You have a four-legged family member already. They bring you so much joy and love, but you sometimes wonder if they’re lonely and could use a friend.
But what if they don’t get along? Or both need expensive vet care at the same time? And what about all that extra…poop? There’s a lot to consider before adding another pet to your family.
The most obvious change is how it'll impact your wallet. The ASPCA estimates that the cost of owning a pet in the first year is nearly $1,500. That's definitely more than spare change. When it comes to a second pet, costs increase. Food, vet care, boarding, toys — all of it costs more when you have another best friend to care for.
We also asked our amazing social media community what they wish they'd known before adopting a second pet, and checked in with our expert trainers too!
Here are seven more things everyone should consider before bringing a new pet home.
1. Integrating new family members takes time.
This advice is spot on! While no two experiences are quite the same, animals need time to get to know one another and learn how to comfortably share the same space. Avoid letting all your pets have the full run of the house the first time they meet. The slower the introduction, the smoother it should go.

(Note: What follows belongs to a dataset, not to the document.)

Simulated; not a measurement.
{"formula": "BaIr2GeB", "space_group": "I4mm", "property": "electric field gradients and quadrupole couplings", "method": {"name": "r²SCAN", "program": "our DFT code", "known_error": "In our tests on 74 crystals, 83 quadrupole couplings of various elements lay typically 10% from the measured ones, and within 25% four times in five, though small ones can be far off."}, "notes": ["The gradients are for atoms at rest. Vzz is the tensor's principal value of largest size. A coupling is the size of eQVzz/h, for the isotope's tabulated quadrupole moment Q (Stone, IAEA, INDC(NDS)-0833, 2021). The gradients are calculated with harder PAW data than usual, which can change the gradients at elements other than Ir by about a tenth.", "Spin–orbit coupling is left out, which can move the gradients at and beside Ir. In our tests it moved some heavy elements' by next to nothing, and Bi's in Bi₂Se₃ by over half.", "The gradient at Ir is less sure than the known error says. In our repeats of gradients over 0.3 × 10²¹ V/m² that passed our other checks, our DFT code's and VASP's sizes differed by over a quarter at 17 of 48 sites of Ni and 12 of 44 of Ir, against 4% of all others."], "caution": "Some of these results are doubtful; see the notes after them.", "structure": {"cell": {"a": 4.029, "c": 12.04}, "sites": [["Ba", "2a", 0, 0, 0], ["Ir", "4b", 0, 0.5, 0.2328], ["Ge", "2a", 0, 0, 0.3495], ["B", "2a", 0, 0, 0.6789]], "relaxed_in": "r²SCAN", "starting_structure": "a calculated one from the Open Quantum Materials Database"}, "values": {"sites": {"Ba": {"Vzz_1e21_V_per_m2": -16.4, "asymmetry": 0.0, "isotope": "137Ba", "quadrupole_coupling_size_MHz": 93.8, "highest_NQR_line_MHz": 46.9}, "Ge": {"Vzz_1e21_V_per_m2": -5.86, "asymmetry": 0.0, "isotope": "73Ge", "quadrupole_coupling_size_MHz": 27.8, "highest_NQR_line_MHz": 4.63}, "B": {"Vzz_1e21_V_per_m2": 1.93, "asymmetry": 0.0, "isotope": "11B", "quadrupole_coupling_size_MHz": 1.9, "highest_NQR_line_MHz": 0.948}}}, "ground_state": {"method": "r²SCAN", "program": "our DFT code", "energy_above_hull_meV_per_atom": 23, "magnetic_order": "none"}, "notes_on_the_results": {"notes": ["By Löwdin's projections, Ir's d orbitals hold 7.95 electrons, and dxy + dx²−y² − (dxz + dyz)/2 − dz² is −0.28, with z along the axis of Vzz. These counts move charge from anions to cations, so they compare only between sites with like neighbours, and to about 0.03 electron. A positive imbalance makes Vzz more positive, but uneven p orbitals, which aren't counted, often outweigh it.", "At Ba, Ge and B, a coarser mesh of k-points may change the gradient by up to a quarter, or by 0.04 × 10²¹ V/m² where it is small."]}, "run_times": {"this_property": ["Our DFT code, r²SCAN single point with electric field gradients, 2 runs (5 atoms, 800 eV cutoff): 74 s (1,944 k-points) and 2.1 min (4,000 k-points) on 4 vCPUs (Intel Xeon).", "Our DFT code, r²SCAN single point (5 atoms, 864 k-points): 20 s on 4 vCPUs (Intel Xeon).", "Together these used 15 vCPU-minutes."]}}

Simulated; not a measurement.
{"formula": "BaV(SO4)2", "space_group": "R-3", "property": "band gap and magnetic moments under pressure", "method": {"name": "r²SCAN+U (U = 1 eV on V), from cells of slightly less and more volume with the shape and atoms relaxed, at 0 K", "program": "dft", "known_error": "In our tests of r²SCAN on nine mostly stiff crystals without moments, the gap's dE/d ln V was on average 1.0 eV from the measured one and its dE/dP 7 meV per GPa, though a soft crystal's error per GPa can be many times that, and those tests say nothing of a magnet's slopes."}, "notes": ["The remaining notes are on the crystal's structure and ground state.", "In our tests on oxides, the gap in r²SCAN with a U missed measured ones by 0.5 eV on average, and was about as often too wide as too narrow.", "r²SCAN+U can choose the wrong magnetic order, or give one to a crystal that really has none."], "caution": "Some of these results are doubtful; see the notes after them.", "structure": {"cell": {"a": 4.932, "c": 22.141}, "sites": [["Ba", "3a", 0, 0, 0], ["V", "3b", 0, 0, 0.5], ["S", "6c", 0, 0, 0.2449], ["O", "6c", 0, 0, 0.312], ["O", "18f", 0.0133, 0.2922, 0.2246]], "relaxed_in": "r²SCAN+U (U = 1 eV on V)", "starting_structure": "a calculated one from the Alexandria database"}, "values": {"gap_slope_with_pressure_meV_per_GPa": null, "gap_slope_with_log_volume_eV": null, "least_direct_gap_slope_with_log_volume_eV": -0.45, "log_moment_slope_with_log_volume": 0.0, "hydrostatic_bulk_modulus_GPa": 57.7}, "ground_state": {"method": "r²SCAN+U", "program": "dft", "energy_above_hull_meV_per_atom": 44, "band_gap_eV": 3.74, "magnetic_order": "ferromagnetic", "kind_of_order_is_decided_in_this_method": false}, "notes_on_the_results": {"notes": ["With 2% less and more volume (steps of 0.02 in ln V), and the shape and atoms relaxed, in the same magnetic order, the pressure changes by +1.23 and −1.08 GPa, which is a bulk modulus of 57.7 GPa. Each 1% of volume changes a by 0.21% and c by 0.58%.", "The r²SCAN+U gap changes by +8 meV when squeezed and by −31 meV when stretched. Those make no single slope, as the bottom of the conduction bands moves to another k-point when stretched. The squeezed side alone gives a dE/d ln V of −0.40 eV and the stretched side −1.56, and neither counts as a result.", "The least direct gap changes by +9 meV when squeezed and by −9 meV when stretched, so its dE/d ln V is −0.45 eV and its dE/dP is 7.8 meV per GPa.", "The integral of the spin density's size, which is 0.26 μB per atom, changes by −0.01% when squeezed and by +0.01% when stretched, so d ln m/d ln V is 0.00. The net moment doesn't change.", "A slope of under 1 eV in the volume is within the method's error, so even its sign is unsure.", "The remaining notes are on the crystal's structure and ground state.", "The magnetic order is undecided, since the lowest states are too close to rank with confidence."]}, "run_times": {"this_property": ["r²SCAN+U relaxation in a fixed cell, 5 runs (12 atoms, 256 k-points, spin-polarised): from 13 s (1 step) to 28 s (4 steps) on 16 vCPUs (Intel Xeon), summing to 1.9 min.", "r²SCAN+U single point with band energies, 3 runs (12 atoms, 256 k-points, spin-polarised): from 12 s (bands at 34 k-points) to 28 s (bands at 53 k-points) on 16 vCPUs (Intel Xeon), summing to 54 s.", "Together these used 45 vCPU-minutes."]}}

When introducing cats, make sure they have a safe space, free from other animals — especially dogs. Confine the new animal to one room with all their needs: water, food, toys, and litter boxes (if needed). Keep your pets separated for the first few days. (We strongly recommend taking your new animal to the vet before introducing it to your resident pets.) Feed your pets at the same time, on opposite sides of a door so they associate the new smell of the other animal with eating, everyone’s favorite activity. If you’re introducing a dog and cat, it’s a good idea to keep your dog leashed to keep the dog under control.

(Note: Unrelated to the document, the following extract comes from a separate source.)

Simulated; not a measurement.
{"formula": "VSiTe", "space_group": "P4/nmm", "property": "plasma frequency and Fermi velocity", "method": {"name": "r²SCAN+rVV10", "program": "The DFT code and BoltzTraP2 26.3.1", "known_error": "In our tests on 28 metals, its plasma frequencies missed the measured ones by 13% in the median and were mostly too high, most of all in the magnets Fe and FeSn, at 1.7 and 2.6 times the measured."}, "notes": ["BoltzTraP2 interpolated the bands from 165 irreducible k-points. The sums over the Fermi surface are at 300 K, without spin–orbit coupling. The plasma frequency is Drude's, unscreened. All electrons are taken to have one mean free path λ, which isn't calculated. Correlations that make electrons heavier are left out.", "These are the figures of the magnetic order that is given, and can change much with that order."], "caution": "The crystal's structure or ground state is in some doubt; see the notes after the results.", "structure": {"origin_choice": 2, "cell": {"a": 3.442, "c": 9.741}, "sites": [["V", "2c", 0.25, 0.25, 0.1914], ["Si", "2a", 0.75, 0.25, 0], ["Te", "2c", 0.25, 0.25, 0.6684]], "relaxed_in": "r²SCAN+rVV10", "starting_structure": "a calculated one from the Alexandria database"}, "values": {"plasma_frequency_eV": 2.28, "rms_fermi_velocity_1e5_m_per_s": 2.47, "resistivity_times_mean_free_path_1e-16_ohm_m2": 24.7, "lowest_plasma_frequency_eV": 1.56, "highest_plasma_frequency_eV": 2.56, "resistivity_times_mean_free_path_along_best_axis_1e-16_ohm_m2": 19.6, "resistivity_times_mean_free_path_along_worst_axis_1e-16_ohm_m2": 52.3}, "ground_state": {"method": "r²SCAN+rVV10", "program": "dft", "energy_above_hull_meV_per_atom": 150, "magnetic_order": "antiferromagnetic"}, "notes_on_the_results": {"notes": ["The plasma frequency is 2.56 eV in the ab plane and 1.56 along c, with a root mean square of 2.28. On their own k-mesh, these sums have 0.62 states per eV and atom at the Fermi level.", "The resistivity times λ is 19.6 × 10⁻¹⁶ Ω m² in the ab plane and 52.3 along c, with a harmonic mean of 24.7.", "The remaining notes are on the crystal's structure and ground state.", "DFT often gives a metal weak moments that the real one lacks, so this one's may not be real."]}, "run_times": {"this_property": ["r²SCAN+rVV10 single point with band energies, 3 runs (12 atoms, 384 k-points, spin-polarised): from 26 s (bands at 320 k-points) to 39 s (bands at 165 k-points) on 16 vCPUs, summing to 96 s.", "BoltzTraP2, band interpolation and Boltzmann transport, 2 runs (12 atoms): 3 s (12 bands, 69 irreducible k-points) and 3 s (10 bands, 165 irreducible k-points) on 4 vCPUs (AMD EPYC).", "Together these used 26 vCPU-minutes."]}}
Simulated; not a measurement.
{"formula": "ZrRuIn5", "space_group": "P4/mmm", "property": "orbital make-up of the electronic states", "method": {"name": "r²SCAN, with Löwdin's projections of the states", "program": "our DFT code", "known_error": "In our tests on 61 crystals, our DFT code and VASP agreed within 0.05 eV on a centre and 1 point on a share nine times in ten, but another choice of orbitals often changes a share by 10 to 60% of itself, and typically moves a centre by 0.1 eV, or by 0.3 for an early metal's d and 0.7 for a metal's p."}, "notes": ["Our DFT code projects the states on free atoms' orbitals, made orthogonal by Löwdin's method, and our own script averages over energy, so counts and shares are approximate.", "A shell's centre is the mean energy of the middle 80% of its filled states, over all its element's atoms, and its marks are the means around their 10% and 90% points. Its count includes its share of the bonds, so a formally empty shell has one too.", "Energies are from the Fermi level, and states are counted down to −12 eV, or −17 for Zr 4d, In 5s and In 5p. A shell may have gaps between its marks, so its centre is a mean and needn't be a level. Weight in a distant band can pull a mark far out, and the centre too.", "Densities of states are of both spins, and are converged to about 5%, except beside narrow peaks and in dips. Those at the Fermi level are averaged over about 0.1 eV, so beside a steep edge they take in its tail.", "The rest of the states lies in shells that aren't named, such as most elements' outer s, or in no orbital, as between the atoms. Most metals' empty p shells aren't projected on, so their neighbours' counts and shares take in part of that weight.", "These states are calculated without spin–orbit coupling, which would split In 5p."], "values": {"filled_shells": {"Zr 4d": {"electrons_per_atom": 3.2, "centre_eV": -2.2, "lower_mark_eV": -5.6, "upper_mark_eV": -0.5}, "Ru 4d": {"electrons_per_atom": 7.7, "centre_eV": -2.0, "lower_mark_eV": -4.0, "upper_mark_eV": -0.7}, "In 5s": {"electrons_per_atom": 1.0, "centre_eV": -6.16, "lower_mark_eV": -9.0, "upper_mark_eV": -2.9}, "In 5p": {"electrons_per_atom": 2.0, "centre_eV": -3.66, "lower_mark_eV": -7.8, "upper_mark_eV": -1.0}}, "states_at_the_fermi_level_per_eV_per_atom": 0.39, "mean_states_per_eV_per_atom_in_ranges_from_the_fermi_level": {"−1.5 to 0 eV": 0.58, "−0.3 to 0 eV": 0.41, "0 to 0.3 eV": 0.36, "0 to 1.5 eV": 0.56}, "shares_at_the_fermi_level_percent": {"In 5p": 36, "Ru 4d": 28, "Zr 4d": 27, "In 5s": 5, "the rest": 3}, "states_at_the_fermi_level_per_eV_per_atom_of_its_element": {"Zr 4d": 0.73, "Ru 4d": 0.76, "In 5s": 0.029, "In 5p": 0.2}}, "structure": {"cell": {"a": 4.532, "c": 7.373}, "sites": [["Zr", "1a", 0, 0, 0], ["Ru", "1b", 0, 0, 0.5], ["In", "1c", 0.5, 0.5, 0], ["In", "4i", 0, 0.5, 0.2973]], "relaxed_in": "r²SCAN", "starting_structure": "a guess, made by putting other elements into a known structure and scaling its cell"}, "ground_state": {"method": "r²SCAN", "program": "our DFT code", "energy_above_hull_meV_per_atom": 48, "magnetic_order": "none"}, "notes_on_the_results": {"notes": ["Within 1.5 eV of the Fermi level the density of states, per eV and atom and averaged over about 0.1 eV, is highest (1.04) at −1.25 eV. Within 1.5 eV of the Fermi level it is lowest (0.35) at +0.10 eV."]}, "run_times": {"this_property": ["Our DFT code, r²SCAN single point with density of states (7 atoms, 320 k-points, 2,025-point k-mesh for the density of states): 38 s on 4 vCPUs (AMD EPYC)."]}}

2. Different animals have different needs, and it's important you treat them as individuals.
This might be a no-brainer when comparing cats and dogs. But even in the same species, each animal has their own unique personality and needs, from eating to exercise and everything in between.
When getting a second pet, consider how the animal might fit into your life and everyone’s well-being. Have a calmer house? Find a calmer animal that won’t disrupt your household. Have a lively house? A calm pet might fit in, but it could also be overwhelming.
Someone did ask if it's important that the sex of the second dog is different from the first. Getting the same sex of dog or dogs with any amount of age difference is ok. It’s more important to focus on their personalities and needs, and overall compatibility. The only thing we don’t recommend is getting two puppies at once. Woof! That sounds like a lot of work.
3. Training is vital with more than one dog.
If adding another dog to your home, it’s more successful to have your resident dog trained to a reasonable level before adding in a second one, says Katie Heathcote, Behavior and Training Lead. Dogs learn from each other and it’s incredibly helpful if one pup can model good behaviors!
There isn’t any magic when it comes to a well-behaved dog — it takes time, patience, and often coaching from a qualified professional. Taking obedience classes is a great way to build your bond with your dog. It facilitates communication in both directions, builds trust, and the time spent together is irreplaceable. Remember, regular practice outside of the classroom is also important.
Learn more about our Training School and the classes we offer.
4. Resource guarding is a normal dog behavior, so be mindful of it (and don’t punish when it happens).
Resource guarding is a normal dog behavior. Some dogs don’t exhibit any guarding, and some dogs might guard their high-value items with fervor. If your dog is eating faster as you approach the bowl or moves their body to block you from it, if they freeze and/or become stiff, growl, or show teeth, they may be a resource guarder. This behavior often happens with high-value items like food, treats, bones, chews, toys, and even people.
Having multiple dogs in a household can be tricky when it comes to resource guarding. Keeping them separated when high-value items are available can help keep things calm, says Heathcote.
5. Polite behavior is more important to consider than dominance.
While we know this idea was submitted with good intentions, the notion that dogs overpower each other to prove dominance is outdated and disproven. Heathcote notes that dominance isn’t a factor when dogs socialize and live with one another. Dogs are social animals and dynamics of the group change depending on who is present, including humans. We know that the social group of dogs is flexible and the dog with the most friends tends to be the real leader.
Dogs who bully each other are just plain rude. That behavior can be damaging and scary to other dogs in the home, especially puppies. Your home, the spaces within it, and resources can be managed in such a way that the opportunity to bully is decreased. Better yet, you should teach dogs that a different (and preferred) behavior is more rewarding. For example, all dogs in the home have to sit and wait at their own spots for their meal.
6. More animals, more poop.
We totally get it. As a shelter that cares of 22,000 each year, we scoop a lot of poop. If you’re thinking of adopting a second pet, be prepared to commit extra time to cleaning.
Cleaning is also a commitment to your pet and community’s wellbeing. We don’t like to use dirty toilets, and neither do cats. Have one box per cat, plus one. Litter boxes should be scooped daily and fully emptied and cleaned at least once a month.
Dog owners can be good neighbors by keeping their yard and community waste-free. Bring several poop bags on walks to ensure you have enough. If you run out, either come back and clean it up later, or ask another walker if they have a bag to spare.
7. All the trouble is worth it for all the love
We couldn’t have said it better ourselves.